金融科技

Lex_Alibaba/Tencent: tech on tick

HSBC and Standard Chartered branches line the streets of Asia’s big cities. But in China, without a single branch or plastic credit card issued, tech giants have been growing their shares in loans, wealth management and digital commercial payments. The latter is dominated by Alibaba and Tencent payment platforms. With banking in China going increasingly digital, current valuations of these fintech leaders will soon seem cheap.

Alibaba payment affiliate Ant Financial, using its dominant position in ecommerce, leads in online payments with more than half of China’s market. Tencent’s strength lies in offline transactions, with upwards of 1.1bn users of its social media platform WeChat. Through its stake in WeBank, the online-only bank, wealth management has been a growing business with third-quarter fintech revenue up more than a third to $3.3bn. Its fintech business accounted for more than a quarter of revenue last quarter.

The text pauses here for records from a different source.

Hf 3.917 10.859 24.551
O 6.063 0.308 24.686
Hf 1.264 2.173 24.657
O 8.471 6.569 24.725
Hf 4.136 4.475 24.78
O 1.914 10.29 24.943
O 8.023 3.927 25.054
Hf 7.488 9.953 25.144
Hf 4.628 7.45 25.344
O 5.42 2.999 25.395
Hf 10.182 7.355 25.387
O 10.668 3.492 25.52
O 2.326 3.816 25.471
O 9.593 9.413 25.502
Zn 7.193 5.481 25.799
O 8.206 1.275 25.88

A periodic cell (Ga29H3Hf40In10O160Zn20), relaxed in r2SCAN:
262
Lattice="11 0 0 0 11 0 0 0 25.96" pbc="T T T"
Ga 0.86 4.839 0.181
O 0.62 1.322 0.365
Ga 1.806 9.34 0.531
O 4.508 5.731 0.714
O 4.281 10.979 0.651
O 0.55 8.017 0.791
O 10.258 5.816 0.94
O 3.446 8.447 0.893
Zn 4.758 1.881 0.973
In 9.726 2.425 1.077
O 7.671 9.959 1.314
Zn 7.265 0.846 1.712
O 1.822 5.491 1.671
O 7.169 5.849 1.685
Zn 7.071 7.954 1.768
In 9.767 9.812 1.81
O 1.022 10.345 1.911
Ga 1.39 1.278 2.116
O 6.206 2.602 2.132
Zn 5.708 4.56 2.07
Ga 4.492 9.761 2.08
O 3.146 2.012 2.166
Ga 0.493 6.755 2.259
O 9.03 7.775 2.293
O 0.578 3.018 2.374
In 3.455 6.755 2.437
O 9.325 0.85 2.459
O 8.872 3.696 2.534
Ga 8.886 5.578 2.496
Zn 2.621 3.827 2.683
O 5.219 8.063 2.835
O 5.75 0.045 2.991
O 1.693 7.834 3.148
O 4.234 4.893 3.357
O 10.574 5.773 3.548
O 3.323 10.144 3.457
Zn 7.544 2.835 3.621
Zn 4.032 0.992 3.69
Ga 1.481 9.642 3.708
Ga 0.163 4.05 3.887
O 1.161 0.732 4.041
O 10.299 9.618 3.954
O 8.143 6.035 4.232
In 10.072 0.77 4.49
O 1.9 4.256 4.547
In 9.042 7.926 4.452
Ga 6.724 10.63 4.475
Ga 5.431 7.864 4.688
O 7.086 8.864 4.665
O 8.005 0.95 4.925
O 3.467 6.897 4.861
O 10.23 2.934 5.015
O 6.592 3.533 5.091
Ga 3.462 5.045 5.144
O 3.677 1.91 5.281
Ga 7.21 5.173 5.511
O 1.615 9.326 5.578
O 5.89 6.418 5.689
O 5.886 0.193 6.016
In 1.898 1.143 6.007
Ga 2.75 8.024 6.113
Zn 5.054 2.865 6.161
O 4.571 8.681 6.328
O 9.686 7.872 6.415
O 10.793 0.259 6.521
Zn 0.003 9.246 6.67
Ga 7.475 1.077 6.77
Ga 10.447 3.338 6.792
O 4.087 4.515 6.807
O 7.962 5.172 7.215
Ga 4.745 10.351 7.151
O 1.036 2.549 7.303
O 10.567 5.084 7.257
Zn 5.639 7.218 7.372
O 3.03 10.972 7.413
O 9.072 2.237 7.536
O 6.309 2.283 7.572
Ga 9.185 6.548 7.609
O 2.006 7.456 7.691
O 8.309 10.69 7.782
Ga 9.946 0.537 8.195
O 7.364 7.572 8.286
Zn 0.832 5.92 8.368
In 7.692 3.604 8.602
Ga 4.195 4.685 8.732
O 0.339 9.804 8.659
O 5.777 10.302 8.662
O 4.527 6.665 8.849
Ga 7.458 9.364 8.836
Ga 2.159 10.3 8.905
Zn 1.778 2.625 8.989
O 3.767 2.899 9.126
O 10.216 6.911 9.12
Zn 5.43 1.666 9.212
Ga 2.84 7.391 9.409
O 6.037 4.661 9.497
O 2.373 5.468 9.55
O 3.454 9.167 9.575
O 1.917 0.744 9.961
O 9.862 0.931 10.023
Ga 10.701 8.53 9.954
O 7.126 2.214 10.143
In 6.337 6.655 10.098
O 8.935 9.199 10.148
O 9.108 3.95 10.248
H 9.679 4.734 10.175
O 6.474 8.794 10.524
O 1.365 7.838 10.59
Ga 4.885 9.914 10.599
O 4.785 0.735 10.72
O 1.247 3.095 10.769
Ga 8.303 1.127 11.002
Zn 0.447 0.391 11.113
In 3.252 2.022 11.217
H 8.997 6.109 11.232
Ga 1.844 4.855 11.331
O 8.048 6.099 11.455
Zn 7.39 3.704 11.59
O 3.535 4.07 11.672
O 0.052 5.245 11.731
Ga 7.93 9.142 11.698
O 5.185 6.66 11.834
O 0.058 9.58 11.859
In 10.41 3.182 12.071
O 7.618 10.864 12.201
H 7.934 6.777 12.254
O 4.649 9.431 12.359
O 8.421 2.227 12.508
Ga 4.745 5.064 12.515
Ga 1.159 8.062 12.478
O 0.036 1.278 12.808
O 2.174 6.378 12.829
O 2.893 0.947 12.953
O 6.25 4.136 13.006
Zn 5.726 8.042 13.136
O 7.743 7.958 13.06
O 10.653 7.422 13.435
O 1.317 3.649 13.466
Zn 10.417 10.426 13.465
Zn 3.542 10.222 13.612
O 9.723 4.227 13.848
Hf 0.306 5.504 13.831
O 2.158 8.679 14.028
Hf 7.422 0.94 14.114
Hf 1.608 1.862 14.159
O 4.308 5.288 14.359
Zn 9.091 7.568 14.569
O 5.741 2.08 14.745
Hf 3.198 6.97 14.686
O 8.921 10.736 14.675
O 4.988 7.98 14.912
Hf 5.724 4.073 15.065
O 0.529 10.792 15.05
O 6.162 10.664 15.256
O 8.489 2.19 15.361
O 1.692 5.734 15.362
O 3.079 2.469 15.528
O 3.322 10.617 15.51
O 7.309 5.133 15.616
O 10.089 6.005 15.63
O 0.465 2.131 15.841
Hf 9.131 4.173 15.808
O 8.003 8.06 16.036
Hf 9.941 0.867 16.114
Hf 4.608 1.021 16.131
Hf 1.605 9.489 16.145
Hf 6.17 8.912 16.414
O 2.76 7.737 16.587
O 0.021 8.152 16.696
O 10.959 4.136 17.029
O 5.406 3.971 17.054
Hf 0.688 6.233 17.062
Hf 1.845 3.008 17.17
O 5.508 7.21 17.528
O 10.085 10.411 17.506
O 5.961 1.224 17.624
O 8.43 4.277 17.726
Hf 9.142 8.52 17.73
Hf 6.833 5.622 17.823
O 9.526 1.848 17.894
O 3.503 1.889 17.91
O 4.93 9.743 17.905
O 7.476 9.687 17.929
O 2.129 10.169 17.881
O 2.185 4.855 18.007
Hf 3.706 8.091 18.433
O 1.049 1.843 18.617
O 8.248 6.866 18.625
Hf 5.28 2.85 18.82
Hf 10.062 3.663 18.888
O 10.756 5.784 18.889
O 1.67 7.537 18.968
Hf 6.408 10.953 19.23
Hf 10.067 0.439 19.268
Hf 2.668 0.528 19.334
O 6.075 4.774 19.446
O 10.143 8.458 19.53
O 3.853 6.469 19.669
O 6.922 2.102 19.803
Hf 1.785 5.644 19.91
O 4.631 0.944 20.002
O 3.253 9.434 20.081
O 8.358 10.822 20.127
O 8.85 4.546 20.246
O 0.773 10.803 20.182
O 0.718 3.941 20.332
O 4.173 3.451 20.433
Hf 9.471 6.514 20.427
O 9.842 2.109 20.47
Hf 0.975 8.787 20.503
O 6.137 9.752 20.935
O 2.358 1.623 21.149
Hf 4.743 5.327 21.187
Hf 7.633 3.261 21.282
O 0.411 6.81 21.251
O 8.05 7.689 21.291
Hf 0.553 2.323 21.527
O 2.659 5.605 21.738
Hf 8.105 9.63 21.806
Hf 4.364 9.049 21.859
O 10.262 9.482 21.923
Hf 4.21 2.017 22.003
O 6.644 4.899 21.986
O 5.299 7.186 22.011
O 2.279 8.446 22.146
O 9.152 5.723 22.448
O 6.229 2.143 22.495
O 4.215 10.965 22.513
O 8.703 2.821 22.944
O 4.239 3.977 22.898
Hf 7.247 6.674 22.93
O 0.472 3.491 23.128
Hf 1.624 6.765 23.07
O 0.421 0.941 23.219
O 7.221 8.698 23.488
O 8.666 10.766 23.489
Hf 10.658 10.157 23.735
Hf 9.643 4.399 23.88
O 0.302 8.199 23.948
O 3.166 1.716 24.02
O 4.28 8.921 24.003
Hf 7.103 2.194 24.396
O 5.792 5.959 24.448
O 3.098 6.36 24.393
O 0.312 5.791 24.512
Hf 3.915 10.859 24.548
O 6.06 0.305 24.671
Hf 1.26 2.178 24.655
O 8.485 6.53 24.712
Hf 4.135 4.477 24.787
O 1.913 10.282 24.934
O 8.026 3.911 25.072
Hf 7.489 9.962 25.147
Hf 4.635 7.451 25.34
O 5.418 2.997 25.394
Hf 10.181 7.355 25.391
O 10.667 3.489 25.517
O 2.325 3.817 25.47
O 9.598 9.411 25.509
Zn 7.184 5.47 25.791
O 8.198 1.258 25.874
O 6.29 8.378 25.948

A periodic cell (Ga29H3Hf40In10O160Zn20, charge +3, net moment 1 μB), relaxed in r2SCAN:
262
Lattice="11 0 0 0 11 0 0 0 25.96" pbc="T T T"
O 8.342 1.414 0.048
O 6.387 8.369 0.014
Ga 0.932 4.924 0.163
O 0.815 1.422 0.477
Ga 1.971 9.41 0.621
O 4.657 5.743 0.721
O 4.543 10.957 0.718
Zn 5.036 1.857 0.881
O 3.551 8.436 0.903
O 10.415 5.908 0.969
O 0.483 8.295 1.006
In 9.936 2.471 1.137
O 7.946 9.887 1.291
O 1.967 5.74 1.552
O 7.356 5.86 1.701
Zn 7.607 0.767 1.754
Zn 7.237 7.967 1.76
In 9.996 9.761 1.94
Zn 2.837 3.962 1.99
Zn 5.864 4.618 2.007
O 3.428 2.095 2.075
O 1.381 10.455 2.068
Ga 1.688 1.377 2.163
Ga 4.828 9.925 2.236
Ga 0.699 6.909 2.339
O 6.24 2.722 2.416
In 3.695 6.851 2.448
O 9.142 7.749 2.434
O 9.618 0.842 2.485
O 0.942 3.211 2.454
O 9.106 3.745 2.607
Ga 9.078 5.644 2.552
O 5.479 8.174 2.873
O 6.173 0.167 2.996
O 4.232 4.832 3.152
O 1.983 7.935 3.267
Zn 4.805 1.672 3.533
O 10.803 5.874 3.593
O 3.767 10.403 3.642
Zn 7.756 2.986 3.749
Ga 2.014 9.834 3.757
Ga 0.424 4.179 3.957
O 1.419 0.942 4.076
O 10.33 9.69 4.154
O 8.306 5.987 4.338
In 10.314 0.865 4.532
In 9.065 7.959 4.533
Ga 6.996 10.814 4.604
O 3.96 6.78 4.733
Ga 5.697 7.892 4.759
O 7.246 9.037 4.835
O 8.245 1.196 4.917
O 4.146 2.74 5.021
Ga 3.768 4.802 4.963
O 10.497 3.062 5.125
O 1.948 4.395 5.087
O 7.104 3.55 5.523
In 2.281 1.994 5.632
O 1.913 9.372 5.563
Ga 7.552 5.312 5.842
Ga 2.972 7.926 5.787
O 5.949 0.68 5.868
O 6.304 6.64 5.994
O 4.721 8.825 6.209
Zn 0.086 9.354 6.247
O 9.896 7.827 6.405
O 10.969 0.384 6.537
Zn 5.378 3.113 6.49
Ga 7.669 1.646 6.704
Ga 4.747 10.609 6.761
O 3.144 0.516 6.95
Ga 10.627 3.416 6.931
O 4.133 4.609 6.923
Zn 1.955 5.03 7.178
O 2.286 6.978 7.162
O 1.4 2.893 7.292
O 8.348 5.389 7.548
O 8.244 10.965 7.508
O 0.004 5.105 7.583
Ga 9.854 6.51 7.619
Zn 5.837 7.606 7.561
O 9.304 2.408 7.741
Ga 9.932 0.578 8.033
O 6.603 2.55 7.956
Ga 2.123 10.48 8.113
O 0.708 9.349 8.155
O 5.516 10.717 8.439
O 7.31 8.243 8.769
O 3.362 9.226 8.769
Ga 7.224 10.095 8.806
Zn 2.243 2.332 8.869
Ga 4.405 4.806 8.857
O 4.691 6.851 8.925
Ga 2.906 7.373 8.852
Zn 5.422 1.566 9.145
In 7.87 4.006 9.141
H 8.835 7.947 9.117
O 4.047 2.941 9.318
O 2.573 5.359 9.299
O 9.81 7.659 9.278
O 10.315 0.014 9.733
O 2.167 0.514 9.655
O 6.058 4.875 9.652
Ga 0.007 9.235 9.83
O 1.628 7.722 10.215
O 7.595 0.064 10.322
Ga 3.957 10.025 10.335
H 1.176 6.884 10.378
In 6.429 6.951 10.352
O 1.458 2.934 10.585
O 8.479 2.921 10.781
O 8.265 5.677 10.784
O 4.774 0.746 10.861
Ga 1.866 4.689 10.915
O 5.52 9.114 10.922
Zn 0.787 1.073 11.056
Ga 8.699 1.226 11.402
In 9.77 6.886 11.427
In 3.5 2.33 11.454
O 8.18 8.403 11.598
Ga 6.28 10.754 11.644
O 10.998 8.809 11.709
O 3.459 4.359 11.835
O 0.558 5.704 11.796
O 2.846 9.681 11.778
Zn 7.836 4.142 12.238
O 10.293 0.843 12.296
O 5.892 6.672 12.303
Ga 1.853 8.266 12.344
O 8.196 9.354 12.509
O 7.31 1.011 12.661
O 2.248 1.196 12.687
Ga 4.792 5.278 12.719
O 3.207 7.035 12.771
Zn 5.151 8.365 12.926
O 6.069 3.913 13.019
Zn 10.127 10.062 13.069
O 5.325 10.417 13.228
Zn 3.397 10.681 13.354
O 0.895 3.326 13.585
O 9.851 7.039 13.565
O 9.18 4.317 13.656
Hf 0.108 5.044 13.78
H 10.471 7.671 13.973
Hf 1.028 1.516 14.345
O 1.597 8.384 14.253
Hf 6.465 0.692 14.509
O 4.314 5.212 14.565
Hf 3.236 6.947 14.823
O 10.906 10.552 14.829
Zn 8.433 6.483 14.877
O 4.988 8.008 14.872
O 4.782 1.927 14.956
Hf 5.703 3.785 15.11
O 1.534 5.708 15.107
O 7.96 10.545 15.101
O 2.525 10.832 15.053
O 10.145 1.981 15.204
O 7.387 2.411 15.26
O 7.24 5.099 15.587
O 10.036 5.469 15.64
Hf 8.972 3.645 15.727
O 5.304 10.491 15.769
O 2.123 2.165 15.901
Hf 9.393 0.375 16.131
O 7.913 7.803 16.127
Hf 1.313 9.419 16.106
Hf 3.892 0.767 16.445
Hf 6.147 8.78 16.475
O 2.677 7.863 16.626
O 10.881 7.854 16.626
Hf 0.551 5.953 16.922
O 10.95 3.737 17.067
O 5.412 3.941 17.116
O 5.399 7.055 17.408
O 10.52 10.213 17.4
Hf 1.755 3.017 17.647
O 8.368 4.098 17.633
O 2.566 10.431 17.581
O 5.699 1.087 17.69
Hf 9.163 8.345 17.735
O 9.297 1.56 17.823
Hf 6.778 5.537 17.756
O 7.754 9.836 17.75
O 2.169 4.996 17.905
O 3.429 1.979 18.166
O 5.221 9.412 18.269
Hf 3.713 7.996 18.461
O 8.214 6.774 18.639
O 0.879 1.552 18.677
Hf 5.323 2.789 18.838
Hf 9.893 3.469 18.843
O 10.71 5.692 18.817
O 1.681 7.589 19.055
Hf 10.151 0.287 19.205
Hf 6.455 10.888 19.224
Hf 2.717 0.39 19.482
O 6.117 4.743 19.463
O 10.127 8.398 19.538
O 3.839 6.375 19.636
O 6.976 2.056 19.8
Hf 1.761 5.657 19.88
O 0.856 3.774 20.047
O 4.664 0.874 20.112
O 3.272 9.419 20.089
O 8.421 10.742 20.13
O 8.877 4.457 20.249
O 0.84 10.646 20.195
O 9.888 1.987 20.421
Hf 9.457 6.442 20.405
O 4.245 3.396 20.475
Hf 0.963 8.688 20.607
O 6.196 9.76 21.001
O 2.376 1.583 21.2
Hf 4.775 5.288 21.172
Hf 7.62 3.222 21.312
O 0.407 6.697 21.266
O 8.082 7.655 21.289
Hf 0.581 2.317 21.495
O 2.666 5.53 21.697
Hf 8.143 9.609 21.81
Hf 4.434 9.039 21.88
Hf 4.275 1.987 22.03
O 6.671 4.879 21.994
O 5.321 7.164 21.999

Even so, these fintech units have largely been lossmaking until now. Low fees to lure in new sign-ups have not offset operating costs. But as the oligopoly grows stronger, the two will be able to charge higher fees for transactions and banking services. Profits from payments alone could account for in excess of a third of Tencent’s 2018 profit in three years, estimates Bernstein. This would value its fintech business at up to $230bn, more than half of Tencent’s current value, without accounting for its core gaming and social media units. The same estimates for Ant Financial, valued at $150bn during its June fundraising last year, would give it a much higher valuation when it goes public.